With the recent release of Carlile’s 5th major label album release Bear Creek and after almost a decade of extensive touring, the trio and self-confessed “road dogs” and “dirty pioneers” are back with a bang. But it’s not record sales, industry accolades or commercial success that make Brandi Carlile a uniquely compelling artist; in fact some would say she has purposely gone out of her way to avoid it, “I would never write commercially or dress commercially or behave in any way that would inspire mainstream success”. It’s tales from the road, where she and the twins have spent the best part of their careers building Carlile’s fan base and audience, whilst remaining under the industry radar, that tells you the story of who she really is.

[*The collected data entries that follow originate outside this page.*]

DFT results

B3LYP-D4/C-PCM gives the fourth transition state in the aqueous cleavage of the Sn-O bond of Sn(CH3)(OH)2-OSn(OH)2CH3 (a cluster model of a tin-oxo resist) by HF2⁻ (3 further explicit waters, etchant at 1 mol/L, a path on which the metal first binds the new group; at this point: Sn-O breaks) a d(Sn–O) for the bond to the leaving group of 2.775 Å and an imaginary frequency magnitude of 51 cm^-1.
ωB97X-D3(BJ) predicts that gaseous Sn(OtBu) (name: (tert-butoxo)tin) has a Sn-O internuclear distance of 1.970 Å.
B3LYP-D4/C-PCM gives the second intermediate in the aqueous cleavage of the Sn-O bond of Sn(CH3)(OH)2-OSn(OH)2CH3 (a cluster model of a tin-oxo resist) by H2O2 (keeping its O-O bond) (3 further explicit waters, etchant at 1 mol/L, a path on which the metal first binds the new group; at this point: with the bond whole and a new group other than water on the metal) a d(Sn–O) for the bond to the leaving group of 2.121 Å.
B3LYP-D4/C-PCM predicts that the second transition state in the aqueous cleavage of the Sn-O bond of Sn(OH)3-OIn(OH)2(H2O) (a cluster model of an oxide of In, Ga, Zn or Sn, such as IGZO or ITO) by F⁻ (3 further explicit waters, etchant at 1 mol/L, a path on which the metal first binds the new group; at this point: Sn-O breaks) has a d(Sn–O) for the bond to the leaving group of 3.085 Å and an imaginary frequency magnitude of 89 cm^-1.
ωB97X-D3(BJ) gives gaseous SnOCl2⁻ (doublet, anion of: dichlorooxotin) a Sn-O internuclear distance of 1.894 Å, a distance between the central Sn atom and a coordinating Cl atom of 2.443 Å, a bond angle ∠(Cl–Sn–Cl) of 97 °, a narrowest Cl–Sn–O angle of 110 ° and a maximum Cl–Sn–O valence angle of 111 °.
B3LYP-D4/C-PCM predicts that the first transition state in the aqueous cleavage of the Sn-O bond of Sn(OH)3-OZn(OH)(H2O)2 (a cluster model of an oxide of In, Ga, Zn or Sn, such as IGZO or ITO) by H2O2 (keeping its O-O bond) (3 further explicit waters, etchant at 1 mol/L, a path on which the metal first binds the new group; at this point: Sn-O forms and H transfer) has a d(Sn–O) for the bond to the leaving group of 2.073 Å, an imaginary frequency magnitude of 82 cm^-1, a r(Sn–O, forming) of 3.137 Å and a bond angle between the attacking and departing groups of 80 °.
B3LYP-D4/C-PCM gives the first intermediate in the aqueous cleavage of the Sn-O bond of Sn(OH)3-OIn(OH)2(H2O) (a cluster model of an oxide of In, Ga, Zn or Sn, such as IGZO or ITO) by H2O2 (keeping its O-O bond) (3 further explicit waters, etchant at 1 mol/L, a path on which the metal first binds the new group; at this point: with the bond whole and a new group other than water on the metal) a d(Sn–O) for the bond to the leaving group of 2.135 Å.
B3LYP-D4/C-PCM predicts that the reaction intermediate for Sn–O bond cleavage by F⁻ in Sn(OH)3-OSn(OH)3 (SnO2 cluster model) in aqueous solution (no further explicit waters, etchant at 1 mol/L, a path on which the metal first binds the new group; at this point: with the bond whole and a new group other than water on the metal) has a d(Sn–O) for the bond to the leaving group of 2.052 Å, an interatomic distance between Sn and F in the new bond of 2.034 Å and a ∠(new ligand–central atom–leaving group) of 178 °.
B3LYP-D4/C-PCM predicts that the second intermediate in the aqueous cleavage of the Sn-O bond of Sn(OH)2F-OSn(OH)3 (a cluster model of SnO2) by HF with H3O⁺ (3 further explicit waters, etchant at 1 mol/L, its parts already together, a path on which the metal first binds the new group; at this point: with the bond whole and a new group other than water on the metal) has a d(Sn–O) for the bond to the leaving group of 2.385 Å.
B3LYP-D4/C-PCM predicts that the transition state in the aqueous cleavage of the Sn-O bond of Sn(OH)3-OSn(OH)3 (a cluster model of SnO2) by acid hydrolysis with H3O⁺ (6 further explicit waters, etchant at 1 mol/L, hydrolysis; at this point: Sn-O breaks) has a d(Sn–O) for the bond to the leaving group of 3.372 Å and an imaginary frequency magnitude of 65 cm^-1.
PBE0-D3(BJ) gives gaseous Sn(OEt)4 a d_Sn-O (central atom-ligand bond) of 1.949 Å, a q_IAO of the central Sn of 1.80 e and a Bader partial charge on the Sn centre of 2.44 e.
ωB97X-D3(BJ) predicts that gaseous Sn(OH)(Me-amd) (name: (N,N'-dimethylacetamidinato)(hydroxo)tin) has a Sn-O internuclear distance of 1.992 Å, a distance between the central Sn atom and a coordinating N atom of 2.242 Å, a bond angle ∠(N–Sn–N) of 59 ° and a θ(N–Sn–O) of 96 °.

“I’ve been singing and performing music since I was seven, so I don’t ever remember making a conscious decision to be a musician. I would’ve had to have made a conscious decision NOT to be a musician” Throughout her late teens Carlile had already built up a local fan base in her home city of Seattle through hard work, determination and an unwavering belief in her talent. Blessed with a truly remarkable voice and an innate gift for performing, she always believed she was destined to be a great singer. She would hone her skills by studying and listening to her favorite vocalists, experimenting and testing the boundaries of her voice to see how long she could hold out a note, and how loud and high she could sing. “I wanted to learn to scream my head off like Thom Yorke and yodel like Patsy Cline”. Carlile busked, played coffee houses and persuaded local business owners to give her residencies by guaranteeing the venues would reach their full capacity on the nights she appeared. Carlile recalls how she would personally ensure her fans attended her gigs. “I passed around mailing lists to my audiences and I would take their numbers and call them myself on the day of my next gig to make sure they would turn up.” And turn up they did and still do, except now they number in the thousands.

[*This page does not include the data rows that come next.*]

PBEsol run on SnPbIn2Rb2 (No. 99) (remark: doubtful) finished: density of states within about 0.2 eV of the Fermi energy = 0.201 states/eV per atom
LDA run on In2PSb (No. 115), at 3 GPa finished: density of states within about 0.2 eV of the Fermi energy = 0.377 states/eV per atom, average Fermi velocity = 10.09 10⁵ m/s
MACE-MPA-0+D3(BJ) (machine-learned potential) run on C14H8ClNO2 (No. 19), at 3 GPa (remark: doubtful: it relaxed to a cell whose proportions differ from the given one's by over 8%) finished: atomic volume = 10 Å^3/atom; vs observed: C14H8ClNO2 (P212121) at ambient pressure: volume 10.99 Å³/atom (294 K, diffraction)
PBEsol run on CdCoMnSi (No. 99), +1.2% biaxial strain in the (100) plane finished: net spin moment = 0.6 μ_B/atom
PBEsol run on Ga2Si2O7 (No. 12), -2.4% uniaxial strain along [001] finished: average electron effective mass = 0.38 m₀
MACE-MPA-0 (machine-learned potential) run on Ca3Ga3Si2TaO14 (No. 150) finished: ΔH_f = -2.8 eV/atom
optPBE-vdW run on NiLaO2 (No. 123) finished: density of states within about 0.2 eV of the Fermi energy = 0.320 states/eV per atom, average Fermi velocity = 4.611 10⁵ m/s, spin polarisation in the vicinity of the Fermi level = -12.60 %, maximum spin magnetic moment on a single atom = 0.139 μ_B
rSCAN run on CrB-type niobium monoboride, +0.75% biaxial strain in the (001) plane finished: atomic volume = 12 Å^3/atom; vs observed: unstrained NbB (Cmcm): volume 11.39 Å³/atom (diffraction)
LDA run on CoV (No. 221), +3% uniaxial strain along [111] finished: net spin moment = 0.8 μ_B/atom
PBEsol run on zincblende magnesium telluride, -0.5% biaxial strain in the (110) plane (remark: without LO-TO splitting) finished: top zone-centre optical mode = 241 1/cm; vs observed: unstrained MgTe (phase not stated): zone-centre TO phonon 235 cm⁻¹ (300 K, Raman spectroscopy)
HSE06 run on WTi5 (No. 191) finished: computed band-gap energy = 0.0 eV
PBEsol run on Sn2Pu (No. 65) finished: density of states within about 0.4 eV of the Fermi energy = 2.304 states/eV per atom, maximum spin magnetic moment on a single atom = 5.153 μ_B
MACE-MPA-0 (machine-learned potential) run on ZnHg2Mg2Te5 (No. 119) finished: ΔH_f = -0.5 eV/atom
PBEsol run on SrLi6Zn4 (P-6m2), on the lattice of SrMg6Zn4 finished: elastic stiffness constant C33 = 21.85 GPa, elastic stiffness constant C44 = 12.19 GPa, isotropic Poisson ratio (VRH) = 0.299, speed of sound (longitudinal, polycrystalline) = 3.176 km/s, transverse sound velocity v_t of the polycrystalline aggregate = 1.702 km/s, θ_D from the mean sound velocity = 205.6 K
r2SCAN run on ZnCoBa2O2S2 (No. 156), +1.2% biaxial strain in the (0001) plane finished: atomic volume = 21 Å^3/atom
r2SCAN run on CuLaBaS2Se (No. 63) finished: computed band-gap energy = 1.6 eV
PBEsol run on BiFeO (No. 166) (remark: doubtful: it relaxed to a cell whose proportions differ from the given one's by over 8%) finished: atomic volume = 17 Å^3/atom
PBEsol run on La3Cu (Pnma), -0.75% biaxial strain in the (001) plane finished: density of states within about 0.4 eV of the Fermi energy = 1.274 states/eV per atom, ΔE vs. the undeformed cell = 0.628 meV/atom, average in-plane normal stress (+ tensile, − compressive) = -0.452 GPa
HSE06 run on SiGe (No. 187), +0.75% biaxial strain in the (10-10) plane finished: atomic volume = 22 Å^3/atom
rev-vdW-DF2 run on Ge3Si3C4 (No. 160), at 2 GPa finished: atomic volume = 13 Å^3/atom
PET-OMat-S (machine-learned potential) run on titanium(II) selenide (No. 187), on the lattice of ZrSe finished: G_VRH = 49.99 GPa, Hill Young's modulus E_H = 114.9 GPa, elastic stiffness constant C11 = 108.9 GPa, elastic stiffness constant C12 = 22.89 GPa, elastic stiffness constant C13 = 21.92 GPa, elastic stiffness constant C33 = 144.6 GPa
RS-DDH run on C12H11Cl3CoN6 (P-1), at 1 GPa finished: net spin moment = 0.1 μ_B/atom
HSE06 run on CsIBr (No. 8), Cm order with 100% unlike pairs finished: computed band-gap energy = 2.8 eV
WC run on Al4Cu4Se7S (No. 44) finished: computed minimum vertical band gap = 0.905 eV
r2SCAN run on TiCo2Sn (P4/mmm) finished: atomic volume = 14 Å^3/atom; vs observed: TiCo2Sn (Fm-3m): volume 14.02 Å³/atom (diffraction)
HSE06 run on NbGeW2Si2 (Amm2) finished: atomic volume = 15 Å^3/atom
r2SCAN run on CuSr2SeO6 (No. 87) finished: maximum spin magnetic moment on a single atom = 0.639 μ_B
rev-vdW-DF2 run on Sn2MoS3Se3 (No. 146) finished: atomic volume = 24 Å^3/atom
HSE12s run on Ge2Zn2SeTe3 (No. 156) finished: computed band-gap energy = 0.5 eV
HSE06+D3 run on elemental sulfur (No. 15), +1.5% shear strain between [010] and [001] finished: mean nearest-neighbour distance = 1.970 Å, minimum first-shell distance around S = 1.970 Å, maximum first-shell bond length around sulfur = 2.142 Å
MACE-MPA-0 (machine-learned potential) run on In2Ta3Hf3 (No. 107) finished: elastic stiffness constant C44 = 77.92 GPa, isotropic Poisson ratio (VRH) = 0.337, speed of sound (longitudinal, polycrystalline) = 3.632 km/s, transverse sound velocity v_t of the polycrystalline aggregate = 1.800 km/s, θ_D from the mean sound velocity = 220.1 K
r2SCAN run on Ga5AlCu2Gd2 (No. 38) finished: atomic volume = 18 Å^3/atom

Over the last eight years Carlile has enjoyed groundbreaking success, headlining and selling out major shows and venues across the United States and the rest of the world. Working her way up from playing acoustic at Medin’s Ravioli Station and busking at Pikes Place Market, to fronting her six-piece band at The Ryman Auditorium and leading a symphony at Benaroya Hall; Carlile has earned her reputation as a fearless and consummate performer who is undoubtedly in a class of her own.
Collaborators at heart, Carlile and The Twins have written, produced, recorded and shared the stage and with “anyone we can get to sing with us”, touring with friends Ray Lamontage, The Avett Brothers and Dave Matthews, who refers to Carlile affectionately as “a big fat trumpet head”. Sheryl Crow, somewhat more eloquently, describes Carlile’s voice as “the most amazing voice I may have ever heard. Soulful. Country. Perfect in every way…. and propelled by taste.”
Firm believers that artists in the public eye have a social and moral responsibility to promote and marry humanitarian efforts with their musical agenda, Carlile and The Twins have used their success on the road to fund The Looking Out Foundation. Founded in 2008, the foundation serves the chronically underserved through its ongoing philanthropic efforts and involvement with social issues. Brandi Carlile and her fans donate $1 from every concert ticket sold to The Looking Out Foundation, channeling hundreds of thousands of dollars and resources to organizations that support the arts, women, public health, the hungry and the homeless. Carlile is particularly proud of co-founding The Fight The Fear Campaign, a community-oriented violence prevention initiative. “It really isn’t about fighting other people, it’s about respecting the fact that you yourself are worth fighting for.” In true trailblazer style, she and the Twins hope to expand their outreach through music, and make a positive impact on the world for many years to come.